EXCERPTED TEXT.

┄┄┄┄┄┄┄┄┄┄

Posted 12-11-2011 at 11:35 PM by DrivinMyHome

When we moved into our TT, one of my 'musts' was to keep all of the tools that I might need. I pared down my tool set quite a bit, getting rid of the duplicates, with the hopes that I would be able to do anything in the trailer that I was able to do at the house. This idea got put to the test in our first month when the infamous 'Chevy lower intake-manifold gasket' sprung a leak in the Suburban. I was able to perform all of the work with my tool bag, and without a manual (I have a Haynes manual but it was packed up and I couldn't find it!!).

Today, while I was underneath the Suburban replacing the shocks I had one of the twins helping me as only one's kid can ("hand me that wrench", "watch close, you'll be doing this to your car someday", "ewww, daddy. why is your arm so greasy?"). As I was working on loosening a bolt, I heard a voice: "If you need any tools, let me know." I tossed out a "thanks" and continued to wrench, thinking that it was the neighbor across the street. I knew I didn't need any additional tools, but appreciated the offer. Then, my daughter leaned to the side and asked "Who was that?" Turns out, it was the next-door neighbor. That made me think about our old neighborhood.

At the townhouse we lived at prior to moving into our trailer, there were 12 units within the immediate area. We became 'friendly' with three of them. Most of the neighbors were busy with their lives, wrapped up in work and other social arrangements that didn't allow them the time or energy to make nice with the neighbors. Occasionally, we would host a barbecue, but only one family would consistently show up. This was the only one that we considered friends. The rest were just our neighbors.

The housing market bust took quite a few of our neighbors with it. Many of the neighbors left because of foreclosure. When we left in June 2011, about half of the units were occupied, some by renters. There were only two of the 'friendlies' left in the neighborhood. Shortly after we left, our friends left as well. Now, only one of the neighbors we talked to is still there. I know this because I have driven by a few times when I was in the area. I don't have their contact info, since we were just 'cordial neighbors'. We don't have much else in common.

This is one of my faults: It's not that I am anti-social, I just haven't found anyone with the same interests as myself. Most of the people that I have met in my age group are single and still go to bars, or married (sometimes with kids) and yet still into the bar scene. That's just not MY kind of 'social'. I would rather hang out at home (or a quiet restaurant, or someone else's home) and reminisce or shoot the breeze, or get out into the wilderness and enjoy some of Mother Nature's offerings.

Back in the trailer park: We met two of our three immediate neighbors the day we parked the TT. The third I met a few days later. Within a week, we had met (and made nice with) ALL of our immediate neighbors. One has offered to take our family out on a local lake in his boat. His wife has given us freezer pops and carving pumpkins for the kids. The neighbor across the street is my age. He lives with his dad and teen-aged son in a TT similar to ours. He likes to sit and chat on the weekends or late afternoons. He also likes that I pawn all of my excess things (yes, we're still in the purge phase) on him. The neighbor who offered me his tools lives with his wife and granddaughter. He works odd hours so we don't see too much of him, but he is quite friendly and has offered help in the past.

┄┄┄┄┄┄┄┄┄┄

EXERCISE DETAILS. Decide whether each statement agrees with the post about life in a trailer, answering yes or no and quoting the deciding words exactly: (a) The author used a manual while repairing the gasket leak in the Suburban. (b) About half of the units were occupied when the family left in June 2011. (c) The voice offering tools turned out to be that of the neighbor across the street.

GIVEN DATA.
┄┄┄┄┄┄┄┄┄┄

Formula, Case, Theory, Remark, log10 of the uptake rate ratio of Mo(110) to ZrO2 at 250 °C, log10 of the uptake rate ratio of Mo(110) to ZrO2 at 400 °C, log10 of the uptake rate ratio of Mo(110) to ZrO2 at 550 °C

┄┄┄┄┄┄┄┄┄┄

TASK SOLUTION.
(a) No: "I was able to perform all of the work with my tool bag, and without a manual".
(b) Yes: "When we left in June 2011, about half of the units were occupied".
(c) No: "Turns out, it was the next-door neighbor."